[Problem to work on] Exactly the lines below from the one with "Mn–Fe | Fe–Fe |" up to and including the one with "1.21 | 0.09" make up the answer, with nothing else added.
-- Opening Marker --
| 4.35 | 0.15 | 1.20 | 1.67 | 1.59 | 0 | 0.06 | 0 | 0.08 | 0 | 0 |
| 4.45 | 0.11 | 1.44 | 1.56 | 1.52 | 0 | 0.01 | 0 | 0.01 | 0 | 0 |
| 4.55 | 0.21 | 1.47 | 1.37 | 1.36 | 0 | 0 | 0 | 0 | 0 | 0 |
| 4.65 | 0.42 | 1.39 | 1.11 | 1.19 | 0 | 0 | 0 | 0 | 0 | 0 |
| 4.75 | 0.62 | 1.30 | 1.01 | 1.04 | 0 | 0 | 0 | 0 | 0 | 0 |
| 4.85 | 0.72 | 1.20 | 0.96 | 1.01 | 0 | 0 | 0 | 0 | 0 | 0 |
| 4.95 | 0.71 | 1.19 | 0.92 | 1.01 | 0 | 0 | 0 | 0 | 0 | 0 |
| 5.05 | 0.71 | 1.13 | 0.87 | 1.03 | 0 | 0.01 | 0 | 0.04 | 0 | 0 |
| 5.15 | 0.68 | 1.07 | 0.85 | 0.98 | 0 | 0.04 | 0 | 0.07 | 0 | 0.02 |
| 5.25 | 0.63 | 1.01 | 0.98 | 1.07 | 0 | 0.10 | 0 | 0.10 | 0 | 0.03 |
| 5.35 | 0.54 | 1.04 | 1.19 | 1.34 | 0 | 0.17 | 0 | 0.26 | 0 | 0.07 |
| 5.45 | 0.47 | 1.22 | 1.36 | 1.63 | 0 | 0.27 | 0 | 0.21 | 0 | 0.25 |
| 5.55 | 0.45 | 1.43 | 1.55 | 1.78 | 0 | 0.51 | 0.06 | 0.48 | 0.03 | 0.48 |
| 5.65 | 0.53 | 1.66 | 1.57 | 1.70 | 0.02 | 0.73 | 0.22 | 0.65 | 0.16 | 0.76 |
| 5.75 | 0.75 | 1.82 | 1.59 | 1.51 | 0.02 | 0.76 | 0.76 | 0.65 | 0.39 | 0.84 |
| 5.85 | 1.04 | 1.74 | 1.47 | 1.30 | 0.16 | 0.93 | 1.46 | 0.89 | 0.85 | 1.17 |
| 5.95 | 1.41 | 1.49 | 1.27 | 1.17 | 0.65 | 0.78 | 2.05 | 1.16 | 1.44 | 1.32 |

At 700 K:

| r (Å) | Cl–Cl | Cl–V | Cl–Mn | Cl–Fe | V–V | V–Mn | V–Fe | Mn–Mn | Mn–Fe | Fe–Fe |
| --- | --- | --- | --- | --- | --- | --- | --- | --- | --- | --- |
| 2.05 | 0 | 0.02 | 0 | 0.07 | 0 | 0 | 0 | 0 | 0 | 0 |
| 2.15 | 0 | 1.21 | 0.09 | 1.22 | 0 | 0 | 0 | 0 | 0 | 0 |
| 2.25 | 0 | 5.57 | 1.02 | 5.24 | 0 | 0 | 0 | 0 | 0 | 0 |
| 2.35 | 0 | 8.72 | 3.81 | 8.12 | 0 | 0 | 0 | 0 | 0 | 0 |
| 2.45 | 0 | 7.16 | 6.12 | 6.46 | 0 | 0 | 0 | 0 | 0 | 0 |
| 2.55 | 0 | 3.42 | 5.50 | 3.55 | 0 | 0 | 0 | 0 | 0 | 0 |
| 2.65 | 0 | 1.16 | 3.64 | 1.48 | 0 | 0 | 0 | 0 | 0 | 0 |
| 2.75 | 0 | 0.35 | 2.16 | 0.70 | 0 | 0 | 0 | 0 | 0 | 0 |
| 2.85 | 0.03 | 0.13 | 1.06 | 0.26 | 0 | 0 | 0 | 0 | 0 | 0 |
| 2.95 | 0.15 | 0.03 | 0.53 | 0.12 | 0 | 0 | 0 | 0 | 0 | 0 |
| 3.05 | 0.62 | 0.02 | 0.28 | 0.08 | 0 | 0.03 | 0.04 | 0 | 0 | 0.03 |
-- Closing Marker --
[Completed task]
| r (Å) | Cl–Cl | Cl–V | Cl–Mn | Cl–Fe | V–V | V–Mn | V–Fe | Mn–Mn | Mn–Fe | Fe–Fe |
| --- | --- | --- | --- | --- | --- | --- | --- | --- | --- | --- |
| 2.05 | 0 | 0.02 | 0 | 0.07 | 0 | 0 | 0 | 0 | 0 | 0 |
| 2.15 | 0 | 1.21 | 0.09 | 1.22 | 0 | 0 | 0 | 0 | 0 | 0 |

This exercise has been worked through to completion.